I had a minor light bulb moment yesterday when talking with Chris’s sister, Lindie. I have offered pondered the problem of drivers of change for major issues – how much can or should the government do and how much change should be instigated and driven at the community level. In relation to climate change, I hear the argument frequently made that this is such a big problem, with so many parts which are out of reach of individuals, that the responsibility lies at government scale. This has never sat well with me, because I have a fundamental belief that we should all demonstrate the type of change we want to see. Governments are made up of people (not aliens, as far as I know, though I do think Winston Peters might be a vampire who is brought out of his coffin each election looking essentially similar in the same brown suit). However, I have never managed to come up with a substantive argument about why change at community scale is as essential as government scale. So, for the argument, read on…

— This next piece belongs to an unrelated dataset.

{"film": "amorphous In–Ga–Zn oxide (In:Ga:Zn = 1:3:6)", "defect": "one added H", "series": "Added H atoms in amorphous In–Ga–Zn oxide (In:Ga:Zn = 1:3:6), from site to site", "method": "Plane-wave PAW DFT in our DFT code, at the one k-point (¼, ¼, ¼) and at the film's own fixed lattice. r²SCAN found the structures, with the middle of a smooth cutoff at 330 eV in the searches and then at 540 eV. HSE06, DD-PBE0 and HISS are single points at those structures, at 510 eV. DD-PBE0 has 1/ε∞ = 0.288 of exact exchange, by the film's calculated ε∞, and HISS is a double range-separated hybrid. An even number of electrons was relaxed without spin, and then tested for a lower magnetic state in r²SCAN, but in the hybrids only at saddles with a narrow gap. \"HSE06, relaxed\" is no single point, but has each structure converged again in HSE06. At each charge DFT relaxed starting structures about the site, and for a full shell that stayed there a learned potential proposed more. The lowest form at the site was taken, which needn't be the lowest in the cell. Where hops were searched, it then settled, step by step, into any lower minimum that it reaches, with its electrons kept, over less than 0.2 eV or before any hop, and values are for the settled form unless they say otherwise. H was searched throughout one sphere, of radius 3.5 Å about an O, so its forms lie at different places. At +1 it's a hydroxyl. At −1 it was searched as H⁻ on metal, and separately as a hydroxyl beside two electrons that metals trap, and a level takes the lower of those in each method unless it says otherwise. That second search mostly began by drawing two metals together as the O between them made way. It had no learned potential, hops or settling, so how fast its form arises is unknown, and charge 0 wasn't started from it. A hop moves an O or H by over 1.5 Å to another site, or changes what an H is bonded to. It keeps any trapped electrons all the way, and in r²SCAN has a barrier back of at least 0.15 eV. Its barrier is r²SCAN's highest saddle over the start, with no zero-point energy or correction for images. Where it has several, another may be higher in a hybrid or with its zero-point energy, and so slower. Its end may fall further. A single hop may be undone, so these aren't the activation energies of diffusion. Climbing-image nudged elastic bands (NEBs) ran towards the likeliest neighbouring minima. A saddle was sought at each hump, and any that converged was relaxed down both sides, until saddles, or NEBs with no hump, joined the two ends. The lowest hops found are given, with each sort of end in turn. Rates are from harmonic transition-state theory with quantum modes, times Skodje and Truhlar's tunnelling factor for a parabolic barrier. A prefactor is the rate over exp(−barrier/kT), so it includes the zero-point energy, which the barrier leaves out. Every method's rate has r²SCAN's prefactor, in which any other mode within 15 cm⁻¹ of zero counts as 15. The modes are the whole cell's, at the lower cutoff. Structures and charges are r²SCAN's. In, Ga and Zn count as bonded to O within 2.65, 2.35 and 2.5 Å, and to H within 2.45, 2.2 and 2.25. A bond to O is broken or made if it passes that by 0.15 Å on both sides. Coordinates are in Å from the O, the vacant site, the H or the middle of two H.", "film's_making": "The film is modelled by 8 cubic, periodic and stoichiometric cells of 154 atoms, with no surface and no hydrogen of their own. A learned potential cooled each from a melt, at 10 K/ps from 1,900 to 700 K, at no pressure. r²SCAN relaxed the cells to zero pressure, though a cube keeps a shear stress of about 1 GPa, and aged them: it put a vacancy (neutral, and +2) or a proton at each O, or a hydride beside each metal atom, relaxed, undid that and relaxed again, and kept any form that was over 0.04 eV lower with no O–O or metal–metal bond. A wider search can still find lower ones. A sputtered or ALD film isn't made so, and its structure may differ.", "known_errors": "At 34 sites r²SCAN's search was repeated with twice the effort and another seed. Of their 50 lowest barriers, 37 stayed within 0.05 eV. The rest moved by a median of 24%, and three several-fold, mostly as the defect began in another form. At the full cutoff and with opposite finite differences, 12 hops' r²SCAN prefactors moved by 0.08 of a decade (root mean square; 20%), but the harmonic approximation itself wasn't tested. Converged again in cells eight times as large, in r²SCAN at the lower cutoff, 61 barriers moved by 0.10 eV (root mean square; 12% of their mean), and most where the defect rearranges the film widely. Nine more had saddles whose filled level lay over r²SCAN's conduction edge or within 0.3 eV of it, and at least four of those ionised. Even with their electrons kept at the defect, the nine fell by 25% on average (17% in HSE06 at those structures), and two by over 75%. At the same structures, 31 r²SCAN barriers differed in VASP by 0.05 eV (root mean square; 6%). Against the RPA at the same structures, 36 barriers of defects with H were on average 12% lower in r²SCAN, and 7 to 8% in HSE06 and DD-PBE0, while HISS's scattered by 12%. For 24 of bare vacancies, the root mean square difference was 5% in HSE06 and DD-PBE0, 10% in r²SCAN and 14% in HISS.", "lab_check": "We found no measurement of single hops in a film, or of H⁻'s, so only H⁺'s long-range diffusion was tested. For H⁺ in crystalline In₂O₃, HSE06's diffusivity at 450 °C was 6 times the measured one, within our bar of 30 times, but its activation energy was 44% (0.21 eV) too high, which misses our bar of 25%. In amorphous InGaZnO₄, HSE06's diffusivity (a geometric mean of eight cells) was off from four measured ones by a factor of 14 (from the logarithms' root mean square), within the bar of 30, being about 60 times too low at 100 °C and 9 times too high at 400. Its activation energy was 61% (0.49 eV) over the slope through those four, which misses the bar of 25%, and the other methods' were 52 to 73% over. The four are from one study, by way of a later paper's figure, of films rich in H whose ratio we took to be 1:1:1, and don't lie on one line: deuterium's slope up to 200 °C is 0.89 eV, and H's from 300 °C is 1.29. In crystalline ZnO, where we set no bar as measured slopes disagree, HSE06's diffusivity at 300 °C was about 85 times two measured ones, which traps may lower. Models of films' anneals and transistors' drift that were built on like calculations have missed their tests against measurements.", "cell": {"atoms": "In7 Ga21 Zn42 O84", "side_Å": 12.53, "film's_density_g/cm³": 5.44}, "site": "cell 3, site 112, an O that was chosen at random, apart from its cell's others", "charges": [{"charge": "+1", "start": {"hydrogen_is": "a hydroxyl", "hydrogen": [{"nearest_O_Å": 1.005, "next_O_Å": 1.65, "between_those_O_Å": 2.65, "nearest_O's_metals": "Ga at 1.86 Å (4 O), Zn at 1.91 Å (4 O)", "Bader_charge_e": 0.63}]}, "search": "28 relaxations at neighbouring places, 52 NEBs and 58 saddles", "hops": [{"hop": "the proton moves to another O", "saddles_on_the_way": 1, "at_the_highest": "a rearrangement on the way", "H_moves_Å": [1.1], "film's_change": {"furthest_move": "Zn by 2.34 Å", "move_over_0.5_Å": "3 Zn", "bonds_broken": "2 Zn–O", "bonds_made": "5 Zn–O"}, "saddle": {"its_unstable_mode_moves_most": "Zn", "hydrogen": [{"nearest_O_Å": 0.979, "next_O_Å": 2.14, "between_those_O_Å": 3.05, "nearest_O's_metals": "Zn at 1.96 Å (4 O), Zn at 1.99 Å (4 O), Zn at 2.07 Å (4 O)", "Bader_charge_e": 0.6}], "moving_O's_metals": "Zn at 2.01 Å (4 O), Zn at 2.04 Å (4 O), Zn at 2.14 Å (4 O), In at 2.27 Å (5 O)", "atoms_within_3.5_Å_of_the_moving_O_xyz": "O 0.00 0.00 0.00; Zn -0.18 -2.00 0.04; Zn -2.04 0.03 0.09; Zn -0.48 1.34 -1.60; In 1.04 1.64 1.18; Zn 1.48 -0.87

Climate change has been on my mind a lot in the last week. While yesterday’s announcement of an 8 week closure of the Australian travel bubble was particularly noteworthy news for New Zealand, the floods in Germany, heat waves in North America and the floods in New Zealand have been preying on me. I have a nasty suspicion that heat waves similar to those in North America could very well occur in New Zealand (particularly the South Island adjacent to the mountains), given they involve a stable high pressure air system, heating of rock in the mountains exposed by melting of snow and ice, and drought reducing the potential for evaporative cooling of the ground.
My stepdaughter Sarah’s PhD thesis (recently submitted) is an amalgam of three papers related to policy approaches to mitigating climate change. One focus of her work is in regard to rates of behavioural change vs technological change, as evidenced by previous major social and technological transitions. The depressing news out of this paper, is that the average delay between discovery and rapid uptake is 38 years for behavioural change, and 76 years for technological change. Did you want to know that the timeframes to behavioural stabilisation or technological market saturation average 56 years and 91 years respectively?
Sarah’s conclusion had to be that governments should consider policies influencing behavioural change more seriously (policymakers tend to prefer technological change). When I have discussed her thesis with people, they are quite sceptical. Her behavioural examples include USA contributions to ozone depletion, London traffic congestion, car seat belts in Australia and smoking in the UK. Her technological examples include nuclear energy in France, wind energy in Denmark and solar energy in Germany. People say, “Climate change will be different, because it is so much more important and people will be dying”. Hmmm, smoking has killed quite a large number of people, as has driving unseat-belted, but many people don’t really worry about dying until it is quite apparent that it is going to happen very soon. People say, look at uptake of cell phones – if it is in people’s interests to take up technology they do. Absolutely, if it is a toy and they like it, people buy it. However, I don’t think people are buying cell phones (and wanting a new one after 3 years) in order to save any part of the planet.
So, to come back to my light bulb moment, it was in relation to how critical it is that change is driven from a community level as well as from government level, because people can change their individual behaviours quite rapidly if they chose to do so. Just as significantly, people change their individual behaviours because they perceive that others around them are changing behaviours. It is well known that facts don’t much help in changing people’s minds. People will happily hold onto beliefs where the facts are clearly in opposition. Once people have formed a belief, they will seek out information that supports the belief, and downgrade information that does not. According to my brother, who is in advertising, the best way to influence people, by far, is to tell them that other people are doing, or believing, something.
The particular example of community influence I observed was a community group in the town of Wānaka, deciding their town will be the first in Aotearoa to become single use cup free with their target date being 2022 – a 3 year project. A recent survey found that 72% of Wānaka residents nowalways or usually used their own cup when getting a hot drink (to be fair, I don’t know what percentage they started off with). From observation, every cafe in Wānaka where we have recently been was not making it easy to get a takeaway cup, if they had them at all. I don’t think there are too many places in NZ that can claim a similar success. Abolishing single use cups won’t stop climate change, or the need for landfills, but it is a significant, visible and empowering step for the community. With their critical mass, Wānaka has a chance of persuading other communities to do the same, and of persuading themselves to make other changes to reduce their impact on the planet. Perhaps they could even persuade the government to rule against the sale in Aotearoa of single use cups, like the government have against single use plastic bags.
We desperately need change to come from all directions, not just top down. We need people to choose and enact rapid change, governments are not necessarily known for their rapid action. We need change mandated and driven by society and communities, not just change dictated by government. However good the intentions of government may be, we need their intentions to be the same as the will of the people to maintain a democratic society. And, when a problem is too large for a populace to contemplate its full scope and potential effects, perhaps we need that populace to choose the size of the chunks of the hamburger that it bites off at any one time, so that they don’t choke?